When I was a young ‘un growing up, I will admit (now) that I looked forward to Christmas. I’d like to be spiritual and say that it was because of the focus on the birth of Christ, or I truly believed it was more blessed to give than to receive, but would not be telling the whole truth and nothing but the truth. I had no idea how cash-strapped my parents were; I just know it was a magical time of the year.

Part of that magic (before I knew better) was SC. No…not Scott Calvin. Santa Claus. The big guy. Part of Christmas Eve in the young Grandi household was watching an animated version of ‘Twas the Night Before Christmas (15 minutes) followed by a 15 minute retelling of the birth of Jesus.  Later it was the Peanuts cartoon with Linus’ famous rendition of the Luke 2. I know…I’m really telling my age. 🙂

Anyway, SC was part of the magic. Stories abound in my head of scenes from my childhood of the ghost of Christmas past. SC is intriguing though. Little did I know, as a child, of the history and legacy of his coming to be. The person we know as Saint Nicholas (Saint Nick) was born around AD 270 to a wealthy Grecian family.  Tragically, his parents died when he was a boy, and he lived with an uncle to loved him and taught him to follow God. When he was a young man, legend says that he heard of 3 sisters who didn’t have a dowry for marriage and would soon be destitute. Wanting to follow Jesus’ teaching of helping those in need, he took his inheritance and gave each sister a bag of gold coins. Over the years he gave the rest of his money away feeding the poor and caring for others. Down through time he has been honored for his generosity and held up as a standard for giving.

Sadly, many today want to rail against the commercialization of Christmas (with some merit I might add) and SC, the symbol of that commercialization. Rather than rail, let’s refocus on what he represents-giving, and in a sense, the spirit found in Matthew 25:24-40. (Please take a moment to look it up).

It is much better to give than to receive, especially when it is for and to someone less fortunate.
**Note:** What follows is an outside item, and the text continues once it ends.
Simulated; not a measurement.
{"formula": "LaAu", "space_group": "Pnma", "property": "orbital make-up of the electronic states", "method": {"name": "r²SCAN, with Löwdin's projections of the states", "program": "our DFT code", "known_error": "In our tests on 61 crystals, our DFT code and VASP agreed within 0.05 eV on a centre and 1 point on a share nine times in ten, but another choice of orbitals often changes a share by 10 to 60% of itself, and typically moves a centre by 0.1 eV, or by 0.3 for an early metal's d and 0.7 for a metal's p."}, "notes": ["Our DFT code projects the states on free atoms' orbitals, made orthogonal by Löwdin's method, and our own script averages over energy, so counts and shares are approximate.", "A shell's centre is the mean energy of the middle 80% of its filled states, over all its element's atoms, and its marks are the means around their 10% and 90% points. Its count includes its share of the bonds, so a formally empty shell has one too.", "Energies are from the Fermi level, and states are counted down to −12 eV, or −17 for La 5d. A shell may have gaps between its marks, so its centre is a mean and needn't be a level. Weight in a distant band can pull a mark far out, and the centre too.", "Densities of states are of both spins, and are converged to about 5%, except beside narrow peaks and in dips. Those at the Fermi level are averaged over about 0.1 eV, so beside a steep edge they take in its tail.", "The rest of the states lies in shells that aren't named, such as most elements' outer s, or in no orbital, as between the atoms. Most metals' empty p shells aren't projected on, so their neighbours' counts and shares take in part of that weight.", "The d shell of La is wide enough to take in part of the neighbours' states, so its weight in the filled states and at the Fermi level can be too high.", "The f shell of La is empty in the free atom, so its count is mixed in from other states, and its weight in the filled states and at the Fermi level depends much on the projection.", "These states are calculated without spin–orbit coupling, which would split Au 5d."], "values": {"filled_shells": {"La 5d": {"electrons_per_atom": 2.2, "centre_eV": -2.18, "lower_mark_eV": -5.6, "upper_mark_eV": -0.2}, "La 4f": {"electrons_per_atom": 0.2, "centre_eV": -2.26, "lower_mark_eV": -5.4, "upper_mark_eV": -0.1}, "Au 5d": {"electrons_per_atom": 9.5, "centre_eV": -5.02, "lower_mark_eV": -5.7, "upper_mark_eV": -4.3}}, "states_at_the_fermi_level_per_eV_per_atom": 0.72, "mean_states_per_eV_per_atom_in_ranges_from_the_fermi_level": {"−1.5 to 0 eV": 0.64, "−0.3 to 0 eV": 0.84, "0 to 0.3 eV": 0.74, "0 to 1.5 eV": 1.21}, "shares_at_the_fermi_level_percent": {"La 5d": 66, "La 4f": 8, "Au 5d": 3, "the rest": 22}, "states_at_the_fermi_level_per_eV_per_atom_of_its_element": {"La 5d": 0.95, "La 4f": 0.12, "Au 5d": 0.05}}, "structure": {"cell": {"a": 7.648, "b": 4.872, "c": 5.929}, "sites": [["La", "4c", 0.1872, 0.25, 0.1456], ["Au", "4c", 0.0407, 0.25, 0.6506]], "relaxed_in": "r²SCAN", "starting_structure": "a calculated one from the Materials Project"}, "ground_state": {"method": "r²SCAN", "program": "our DFT code", "energy_above_hull_meV_per_atom": 0, "magnetic_order": "none"}, "notes_on_the_results": {"notes": ["Within 1.5 eV of the Fermi level the density of states, per eV and atom and averaged over about 0.1 eV, is highest (1.78) at +0.90 eV. Within 1.5 eV of the Fermi level it is lowest (0.21) at the lower end of that range."]}, "run_times": {"this_property": ["Our DFT code, r²SCAN single point with density of states (8 atoms, 210 k-points, 1,386-point k-mesh for the density of states): 24 s on 16 vCPUs (AMD EPYC)."]}}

Again, please let me remind you to check out my other blog (link to the right of this post) and subscribe for totally different content than this daily devotion. Thanks.


10 Comments so far ↓

  1. Throwing Santa out of the equation at Christmas skews the entire thing, Bill. We should be teaching our children/grandchildren about the real St. Nicholas and his legacy of giving. It is more blessed to give than receive.

    • Bill Grandi says:

      For years, I’m ashamed to say, I was one of those people. I missed an important lesson to teach my own children. I agree with you. Taught correctly it can be a good lesson.

  2. gail says:

    I have read some stories about
    St Nicholas, and it’s a wonderful story. I believe as christians we do need to always think about Jesus and His christmas story, and we should never take that for granted. Understanding why Jesus came down to earth, and that it was the start of Jesus’s earthly mission is clearly a remarkable story that needs to be revered. I also think that we can use Chirstmas as a learing tool, for giving, teaching how to have a gracious heart, helping one another, seeking out those that need a hand, a time for forgivness and grace, and all of those things tie back into exactly who Jesus was, is, and will always be.

    • Bill Grandi says:

      Hi Gail! May I add an AMEN to say “all the above is correct”? 🙂 What a difference a new attitude would make for all we come in contact with.

  3. Ryan S says:

    I like the idea of teaching about the historical “Santa”. We chose as parents not to do the magical Santa of the North Pole. We enjoyed the Christmas movies, the decorations, the stockings, and the joy of giving and receiving. Especially the greatest gift of all, Jesus.

    • Bill Grandi says:

      We chose to do the same Ryan. My mother-in-law went all in so it was unavoidable but we felt our responsibility was to teach the “other” story with greater emphasis.

  4. Ed says:

    Although I don’t believe in the myth of a Santa Clause, I still believe in the spirit that the story conveys.. a man who delivers gifts of cheer to everyone. Also, just like Easter and other Christian holidays, I love the fact that we do celebrate this time of year, especially with a focus on The King! It’s really the time of year of the Hope and the Glory of God! What an amazing thing that God did.. the Child that showed us what it was like to be a true King! Not by way of an iron hand, but with a true love and reverance of God and the children of God!

    • Bill Grandi says:

      You said what it is all about Ed: focusing on The King. If we can always keep that in the forefront, we can counter the culture’s influence.

  5. Cheryl says:

    Such a beautiful story! I love how Saint Nicholas’ story ties in with the gifts the magi brought to Jesus. This is such a blessed time of year!

    • Bill Grandi says:

      I’m there with you on that Cheryl. I just listened to a podcast yesterday by James Emery White that really put some things into perspective with Santa Claus and the whole Christmas thing. He told the story of Saint Nicholas.